Buy something requiring assembly of many parts in a particular sequence and the potential frustration level goes way up for many people.

Particularly if some of the parts aren’t made just right and don’t fit well.

Just about every dad has encountered this at one point or another in the middle of the night before Christmas morning.

When we are given accurate instructions for something that is very well-made, however, the experience of putting together a blessing is SO much more pleasant.

And so it is with instructions that come from the Lord for a life pleasing to Him and, ultimately, to ourselves.

I love how James 3 provides simple instructions for building a blessed life.

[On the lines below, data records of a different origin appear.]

O 5.788 7.408 -3.547
O 10.833 7.405 -3.537
O -1.539 8.861 -3.528
O 3.525 8.872 -3.537
O 8.579 8.883 -3.545
O 13.653 8.87 -3.531
O 0.856 10.086 -3.526
O 5.923 10.081 -3.529
O 10.978 10.09 -3.541
O -1.844 11.783 -3.526
O 3.235 11.788 -3.528
O 8.316 11.795 -3.507
O 13.373 11.777 -3.527
O 0.973 13.263 -3.527
O 6.05 13.293 -3.497
O 11.127 13.267 -3.523
O -1.703 14.468 -3.522
O 3.378 14.48 -3.524
O 8.467 14.49 -3.512
O 13.533 14.465 -3.526
O 5.773 16.19 -3.526
O 10.85 16.181 -3.524
O 15.92 16.154 -3.532
O 13.665 17.645 -3.526
O 8.596 17.662 -3.526
O 11.01 18.871 -3.527
Zn 5.073 2.928 -2.69
Zn 10.137 2.93 -2.68
Zn 15.205 2.93 -2.684
Zn -2.532 7.318 -2.692
Zn 2.539 7.321 -2.69
Zn 7.614 7.324 -2.692
Zn 12.671 7.321 -2.694
Zn -0.013 11.71 -2.693
Zn 5.071 11.717 -2.691
Zn 10.149 11.716 -2.681
Zn 15.211 11.71 -2.694
Zn 2.53 16.105 -2.691
Zn 7.611 16.112 -2.685
Zn 12.688 16.095 -2.692
Zn 10.147 20.488 -2.69
Zn 5.069 0 -1.938
Zn 2.526 4.38 -1.927
Zn 7.6 4.395 -1.936
Zn 12.682 4.399 -1.932
Zn -0.003 8.779 -1.935
Zn 5.072 8.781 -1.94
Zn 10.142 8.791 -1.943
Zn 15.221 8.781 -1.937
Zn 2.534 13.172 -1.936
Zn 7.61 13.179 -1.921
Zn 12.681 13.174 -1.936
Zn 17.746 13.17 -1.939
Zn 0.007 17.566 -1.934
Zn 5.082 17.558 -1.947
Zn 10.146 17.568 -1.936
O 4.205 1.62 -1.096
O 1.547 2.827 -1.074
O 6.612 2.841 -1.099
O -0.707 4.309 -1.091
O 4.362 4.313 -1.097
O 9.434 4.325 -1.098
O 1.678 6.012 -1.096
O 6.746 6.02 -1.104
O 11.825 6.026 -1.107
O 16.907 6.02 -1.097
O 4.086 7.23 -1.102
O 9.159 7.239 -1.105
O 14.237 7.232 -1.103
O 1.832 8.706 -1.102
O 6.906 8.71 -1.103
O 11.979 8.714 -1.106
O 17.056 8.709 -1.09
O 4.215 10.408 -1.102
O 9.29 10.412 -1.095
O 14.364 10.409 -1.1
O 1.545 11.618 -1.103
O 6.623 11.62 -1.098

According to verse 3, a blessed life is not something based on status or abilities inherited from parents, but instead on an honorable life assembled with good works compelled by a desire for harmony with people, an attitude of gentleness and an absolute devotion to truthfulness and humility.

This assembly of a blessed life also includes the predisposition toward sincerity, avoidance of playing favorites and a desire for peace within our relationships.

So how does this product of faith look when good works, humility, unselfishness, harmony, gentleness, truthfulness, humility, sincerity and non-favoritism are assembled?

Verse 18 says that such people “reap a harvest of righteousness.”

Now that’s a very good thing because that means such people WILL see the Lord in the next life (Hebrews 12:14),

Please follow God’s instructions for assembling a holy, righteous life rather than your opinions and hunches. I’ll try to do the same and we can look forward to that glorious day when our work at assembling and re-assembling the perfected life will stop because we’ve entered God’s presence.